You can try to not initialise the debug port aka console during kernel boot. See if this at least get you the G led lit.

This is bootom output which does not find boot-device. Please make sure the boot switches are in the right position and your adcard is correctly flashed and inaerted.

Which os do you try? How have you flashed it?

We will try this out.

thanks @kvic

This a totally different issue then seeing no output at all

This error indicates BOOT ROM cannot find anything to boot. Just follow docs:

https://docs.banana-pi.org/en/BPI-R4/GettingStarted_BPI-R4

Remove all extra hardware until you can successfully boot. Try not destroying your board with static electricity.

Have you tried booting from Nand? That may be pre-programmed

For “sihts&giggles” → try different SD Card?

That second board result is very interesting. However, I would still not completely rule out the SD card itself yet. On MTK/ARM systems it is actually possible that: the exact same SD card works on one board then fails on another supposedly identical board, especially during very early boot stages (BootROM / BL2 / SD init). These boards can be surprisingly sensitive to: SD card controller differences, signal integrity, timing tolerances, power stability, SD slot tolerances

So the successful second-board test proves the image itself is valid, but not necessarily that the SD card is electrically/timing-wise stable on every board.

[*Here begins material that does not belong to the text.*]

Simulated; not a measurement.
{"formula": "K2CaSnS4", "space_group": "I-42m", "property": "effective masses", "method": {"name": "r²SCAN+rVV10 without spin–orbit coupling or phonons, as the bare bands' conductivity masses, averaged over each edge's carriers at 300 K", "program": "The DFT code and BoltzTraP2 26.3.1", "known_error": "In our tests against HSE06 with spin–orbit coupling, r²SCAN's mean masses were 8% off for the electrons of 12 semiconductors and 13% off for the holes of nine, which were mostly too light."}, "notes": ["A carrier's mass is the harmonic mean over directions.", "The distance to the next band is the least at one k-point, among the states within 0.1 eV of the edge.", "Coordinates of k are in the reciprocal axes of the conventional cell.", "The remaining notes are on the crystal's structure and ground state.", "The gap in r²SCAN+rVV10 is typically 20 to 30% too narrow, by our tests."], "caution": "Some of these results are doubtful; see the notes after them.", "structure": {"cell": {"a": 7.658, "c": 6.98}, "sites": [["K", "4c", 0, 0.5, 0], ["Ca", "2a", 0, 0, 0], ["Sn", "2b", 0, 0, 0.5], ["S", "8i", 0.1759, 0.1759, 0.2869]], "relaxed_in": "r²SCAN+rVV10", "starting_structure": "a guess, made by putting other elements into a structure that a learned potential had relaxed, and scaling its cell"}, "values": {"electron_mass_mₑ": 0.52, "electron_masses_by_direction_mₑ": {"in the ab plane": 0.56, "along c": 0.46}, "electron_density_of_states_mass_mₑ": 0.49, "effective_density_of_conduction_states_at_300_K_per_cm3": 8.7e+18, "conduction_bottom_at": "Γ", "distance_to_the_next_conduction_band_eV": 1.56, "hole_mass_mₑ": 1.7, "hole_masses_by_direction_mₑ": {"in the ab plane": 1.3, "along c": 4.1}, "hole_density_of_states_mass_mₑ": 2.9, "effective_density_of_valence_states_at_300_K_per_cm3": 1.2e+20, "valence_top_at": "zone-boundary point k = (1, 0, 0)", "distance_to_the_next_valence_band_eV": 0.0}, "ground_state": {"method": "r²SCAN+rVV10", "program": "dft", "energy_above_hull_meV_per_atom": 40, "magnetic_order": "none"}, "notes_on_the_results": {"notes": ["HSE06 puts the valence top near k = (0.16, 0.16, 0), so the holes' masses may differ from these."]}, "run_times": {"this_property": ["r²SCAN+rVV10 single point with band energies, 2 runs (8 atoms, 45 k-points): 13 s (bands at 36 k-points) and 18 s (bands at 43 k-points) on 4 vCPUs (Intel Xeon).", "r²SCAN+rVV10 single point with band energies, 4 runs (8 atoms, 45 k-points): from 11 s to 20 s (both of those: bands at 320 k-points) on 16 vCPUs (Intel Xeon), summing to 64 s.", "BoltzTraP2, band interpolation and Boltzmann transport (8 atoms, 5 bands, 479 irreducible k-points): 13 s on 4 vCPUs (AMD EPYC).", "Together these used 20 vCPU-minutes."]}}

Before concluding the board is defective, I would still test: another high-quality SD card from another SD reader, freshly written image via Linux dd

If a second known-good SD card also fails only on that specific board, then I would start suspecting the board hardware itself. DIP Switches not doing the “dip’ing” correctly, sd card PIN connection isssue, use another psu, 3.3v Rail stable (e.g. short drop at start)?, naked boot /wo any adapters etc…

Just another 5 cents. Hope noone minds :wink:

We have tried another SD card too already. :grin:

Hi @ericwoud, I didn’t try booting from NAND, but it just boots right up. Simple as that. Thanks BananaPi board!